Wednesday, 16 March 2011

Central Bank Conundrum

The nine member Monetary Policy Committee appear to be divided over the future direction of UK interest rates. Minutes for the February meeting showed three voted to increase rates, with Andrew Sentence recommending a 0.50% increase. Six members voted for no change, and Andrew Posen voted to add additional stimulus into the economy. On the face of things, with Consumer Price Inflation (CPI) running at 4% - double the Bank’s target – the natural reaction would be for the MPC to start increasing rates to bring inflation under control. However, the key fact to consider is that the increasing inflation is due to overseas and external factors that are beyond the Bank of England’s control. Increases in prices within the basket of goods and services that comprise the CPI index have largely been caused by hikes in the cost of raw materials (such as oil, cotton and grains) and increases in taxation (i.e. the recent VAT increase). Companies appear to have, by and large, passed on these increases to consumers. There is very little sign, if any, of wage inflation, which would be far more of a worry to policymakers.
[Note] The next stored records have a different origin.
At the ML model of a learned potential level, amorphous Sb23Ga23Te49Si5 shows a density of 5.4 g/cm³. According to ML-DFT-r2SCAN, SrGa₇Te₄Mo₂ in F4̄3m has a plasma frequency of 1.8 eV. According to ML-r2SCAN+rVV10, Si₂SeO₃ in P3m1 has a bulk modulus B of 33 GPa. According to ML-r2SCAN+U, Ca14Ti13H4O38 in Pm has an electron effective mass m* of 2.5 mₑ.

ML-r2SCAN predicts that La6Zn2FeCo (R3m) has a least unscreened plasma energy over polarisations of 2.61 eV.
ML-r²SCAN+rVV10 gives SrLa2InN (P4/mmm) a least unscreened plasma energy over polarisations of 1.95 eV.
ML-r2SCAN gives PtCu2Zn (P4/mmm) a least unscreened plasma energy over polarisations of 5.35 eV.
ML-r2SCAN gives ZnCu10Al2 (Fmmm) a least unscreened plasma energy over polarisations of 7.02 eV.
Values estimated by a neural network for known or invented materials (not calculations)

ML-r²SCAN run on MnPt6In (space group P4/mmm) finished: elastic constant (C44) = 89 GPa
ML-r²SCAN+rVV10 run on Au2SiTe3 (space group Imm2, No. 44) finished: elastic constant (C44) = 23 GPa
ML-r²SCAN run on Ni4AlSe4 (space group I-42m, No. 121) finished: elastic constant (C44) = 33 GPa
ML-r²SCAN run on NbCr2GeB5 (space group Pmm2) finished: elastic constant (C44) = 158 GPa
ML-r²SCAN run on CoGaAl (space group Pnma, No. 62) finished: elastic constant (C44) = 74 GPa
ML-r²SCAN run on Mg3AuAs (space group Pm-3m, No. 221) finished: elastic constant (C44) = 21 GPa
ML-r²SCAN+rVV10 and r²SCAN run on Cd5Te4Se (space group R3m) finished: elastic constant (C44) = 12 GPa
ML-r²SCAN run on YScCSe (space group R3) finished: elastic constant (C44) = 73 GPa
Machine-learning estimates for real and hypothetical materials (not first-principles results):

ML-r²SCAN predicts that Re9Pr4Ce2Si5Ge10 (P4/mnc, #128) has an elastic stiffness C33 of 263 GPa.

ML-r²SCAN gives Pd2Sn3AgZn2Ca8 (P-3m1, #164) an absorptive part ε2 of the complex permittivity for 633 nm light of 13.6.

ML-r²SCAN gives AuPt2FeInNb8 (Imma, #74) an Im ε_inter at ħω = 1 eV of 55.4.

ML-r²SCAN gives HfCaGe2O7 (C2, #5) an e⁻ polaron binding energy of 145 meV.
monoclinic Ga$_2$V$_4$O$_{13}$ in #14, Ga–V antisite pair, charge: 0 by ML-r2SCAN+U → ΔE for site exchange of a nearby atom pair 1.66 eV
Y(0001)/monolayer phosphorene contact by ML-r2SCAN+rVV10 with HSE06 band edges (remark: this method failed a lab check) → Φ$_{Bn}$ 0.70 eV
tetragonal TaNbNiZr in #99 by ML-r2SCAN → G 47.1 GPa
hexagonal BaPt$_3$In$_2$ in #191 by ML-r2SCAN → plasma frequency 5.17 eV
body-centered cubic nickel, single strontium impurity atom by ML-r2SCAN → impurity solution energy relative to its pure element 3.80 eV
monoclinic BaIr$_2$As$_2$ in #15 by ML-r2SCAN+rVV10, quasi-harmonic to first order → r²SCAN orientation-averaged coefficient of linear thermal expansion at 300 K 8.0 ppm/°C
orthorhombic SrAu$_2$SnS$_4$ in #23 by ML-r2SCAN+rVV10 → G 9.6 GPa
monoclinic Zn$_{16}$Hf$_7$VO$_{32}$ in #12 by ML-HSE06 → estimated band gap 3.12 eV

Properties predicted by machine learning for materials that may not exist:

In<sub>0.875</sub>Ga<sub>0.125</sub>As<sub>0.125</sub>P<sub>0.875</sub>/In<sub>0.125</sub>Al<sub>0.625</sub>Ga<sub>0.25</sub>As<sub>0.5</sub>Sb<sub>0.5</sub> heterostructure, coherently strained to (001)-oriented Zn<sub>0.125</sub>Cd<sub>0.875</sub>Se | ML-HSE06 + SOC (remark: this method failed a lab check) | barrier height for electrons going from the first layer to the second layer 0.75 eV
# Approximate values from a learned model for known or invented materials (not first-principles results)

ML-r2SCAN run on Mg5Ga3RePt9 in No. 123 finished: absorptance averaged over the solar spectrum in the opaque limit = 35.2 %
ML-HSE06 run on Li2Be5Te6 in No. 115 finished: estimated smallest valence-to-conduction band separation at the same k-point = 2.50 eV
ML-r2SCAN shifted to the HSE06 gap run on AuRhSe2 in No. 166 finished: index of refraction at 589 nm for light polarized perpendicular to the c-axis = 4.25
ML-r2SCAN run on AgCu2Ga in No. 225 finished: free-carrier plasma energy without interband screening = 9.05 eV
ML-r2SCAN+rVV10 run on Cs2HoF5 in No. 1 finished: cohesive energy (E_coh) = 5.12 eV/atom
ML-r2SCAN run on Yb3BaMg8 in No. 160 finished: reflectance (λ = 550 nm) = 69.5 %
ML-r2SCAN run on MnV2 in No. 194 finished: ε_2 at 633 nm = 34.1
ML-r2SCAN run on MnAl14Ir9Rh3 in P3 finished: absorption cross section per particle volume (C_abs/V) for a small sphere immersed in water, 700 to 1350 nm = 5.85 μm²/μm³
Learned estimates of DFT results for real and hypothetical materials (not first-principles results).

ML-r2SCAN+rVV10 gives amorphous Ca53Co30Hf17 oxide (remark: a learned potential made the glass) an E-modulus of 86 GPa.

ML-r2SCAN+rVV10 predicts that glassy Al18.1W10.2Ti4.6O67.1 (remark: a learned potential made the glass) has an E-modulus of 85 GPa.

ML-r2SCAN+rVV10 predicts that glassy B44.9O30.9N24.3 (remark: a learned potential made the glass) has an E-modulus of 80 GPa.

ML-r2SCAN+rVV10 gives amorphous Zn71B21Te8 oxide (remark: a learned potential made the glass) an E-modulus of 77 GPa.

ML-r2SCAN+rVV10 gives amorphous Si66Cu20N14 oxide (remark: a learned potential made the glass) an E-modulus of 62 GPa.

ML-r2SCAN+rVV10 predicts that glassy AsTe3 (remark: a learned potential made the glass) has an E-modulus of 18.8 GPa.

ML-DFT (r2SCAN) gives melt-quenched amorphous hafnium-zirconium-boron (57 at.% Hf, 12 at.% Zr and 31 at.% B) (remark: a learned potential made the glass; the modulus is about 15% above a fully relaxed glass's) an E-modulus of 133 GPa.

ML-DFT (r2SCAN) predicts that melt-quenched amorphous iron-aluminum-boron (67 at.% Fe, 8 at.% Al and 25 at.% B) (remark: a learned potential made the glass; the modulus is about 15% above a fully relaxed glass's) has an E-modulus of 184 GPa.

ML-r2SCAN+rVV10 gives glassy IZO (Zn:In = 71:29) (remark: a learned potential made the glass) an E-modulus of 96 GPa.

ML-r2SCAN+rVV10 gives amorphous Si49Hf10Te41 (remark: a learned potential made the glass) an E-modulus of 38.0 GPa.

ML-DFT (r2SCAN) gives amorphous Fe64B25Co11 (remark: a learned potential made the glass; the modulus is about 15% above a fully relaxed glass's) an E-modulus of 191 GPa.

ML-r2SCAN+rVV10 gives glassy tin-tellurium-selenium (31 at.% Sn, 29 at.% Te and 40 at.% Se) (remark: a learned potential made the glass) an E-modulus of 22.5 GPa.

The remit of the Monetary Policy Committee is two-fold – firstly, to aim to keep close to the CPI target of 2%. But secondly, and more importantly, to support Government policy and help meet targets for economic stability and growth. Given the fragile state of the UK economy (as seen by the contraction in the revised 4th Quarter UK GDP data), I believe that any increase in Base Rates would serve to dampen demand and consumer confidence. However, the inflation hawks will point to the turmoil in the Middle East and the increasing oil price which may well cause inflation to climb even further above the Bank’s target. This may be enough to swing one or two Base Rate increases during the course of this year. However this will only bring the Base Rate back to 0.75% or 1% which is still very low in historic terms.